In the passage on world food prices, what was the food price index in December 2009?
[[ PASSAGE FOR REVIEW open ]]
World food prices hit a record high in December thanks to crop failures from a series of extreme weather events around the world



Rae Allen, courtesy Flickr

The United Nations' top food agency announced yesterday that world food prices hit a record high last month, igniting concerns among agricultural experts who are thinking back to the food riots that gripped developing countries just three years ago.

"It's a worrisome situation with prices this high," said Dan Gustafson, the director of the U.N. Food and Agriculture Organization's Washington, D.C., office. "The year ahead is what I think is the real concern at this point. ... It's not by any means inevitable that prices will come down," he said.

The food price index from the Rome-based U.N. agency measures the price fluctuations for commodities including cereals, dairy, meat, sugar and oilseeds.

Last month's average food price index came in at 215, whereas the peak in 2008 was 213.5. In December 2009, the figure was only 172.

The recent high is the culmination of a steady increase in prices over the past six months. It marks the highest food price index since food price figures were first recorded 30 years ago.

FAO attributes the upswing in prices to factors including the crop failures caused by a string of extreme weather events and high crop demands from an ever-increased global population. Many experts have linked the series of floods and fires with climate change.

"We can never tell if any particular weather event is impacted by climate change, but I can say there is every expectation we will see more of these weather events in the future and that these events certainly have an impact," said Jerry Nelson, a senior research fellow coordinating climate change work at the International Food Policy Research Institute.

Russian wildfires, Australian drought raise wheat prices
Wheat, for example, bludgeoned by Russia's wildfires, the heat waves in Australia and flooding in Pakistan, saw massive price surges last fall.

"The record rise in food prices is a grave reminder that until we act on the underlying causes of hunger and climate change, we will find ourselves perpetually on the knife's edge of disaster," said Gawain Kripke, policy director for Oxfam America, in a statement.

While high prices for sugar and oil were the key drivers for the high food index average, Gustafson pointed out that agricultural commodity prices -- although also high -- are still 13 percent below the peak June 2008 prices.
[[ PASSAGE FOR REVIEW closed ]]
[[ SUPPLIED MATERIAL open ]]
Computed values

With PBE, we obtain for GaAlO3 in R32 (external pressure of 7.5 GPa) (remark: without LO-TO splitting) a highest zone-center phonon of 714 cm⁻¹.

Calculated properties

At the r²SCAN level, YPdIn₅ (P4/mmm, tetragonal) shows a crystal elongation from the Wulff construction of 1, an equilibrium morphology flatness of 1.002, an average surface energy of the equilibrium crystal shape of 0.72 J/m^2, an E_form (5 nm NP) of -0.375 eV atom⁻¹ and a sphericity (Wulff construction) of 0.93.

At the r²SCAN level, dihafnium silicide (I4/mcm, tetragonal) shows a crystal elongation from the Wulff construction of 1, an equilibrium morphology flatness of 1.043, an average surface energy of the equilibrium crystal shape of 2.30 J/m^2, an E_form (5 nm NP) of -0.455 eV atom⁻¹ and a sphericity (Wulff construction) of 0.96.

At the r²SCAN+U level, clinopyroxene CaMnGe₂O₆ shows a crystal elongation from the Wulff construction of 1.21, an equilibrium morphology flatness of 1.212, a surface area fraction of the dominant form on the equilibrium crystal shape of 54 %, an average surface energy of the equilibrium crystal shape of 0.85 J/m^2, an E_form (5 nm NP) of -2.233 eV atom⁻¹ and a sphericity (Wulff construction) of 0.87.

At the r²SCAN level, Zr₆O (P3̄1m, trigonal) shows a crystal elongation from the Wulff construction of 1, an equilibrium morphology flatness of 1.02, a surface area fraction of the dominant form on the equilibrium crystal shape of 30 %, an average surface energy of the equilibrium crystal shape of 1.793 J/m^2, an E_form (5 nm NP) of -0.572 eV atom⁻¹ and a sphericity (Wulff construction) of 0.96.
[[ SUPPLIED MATERIAL closed ]]
#### [OUTPUT BELOW]
172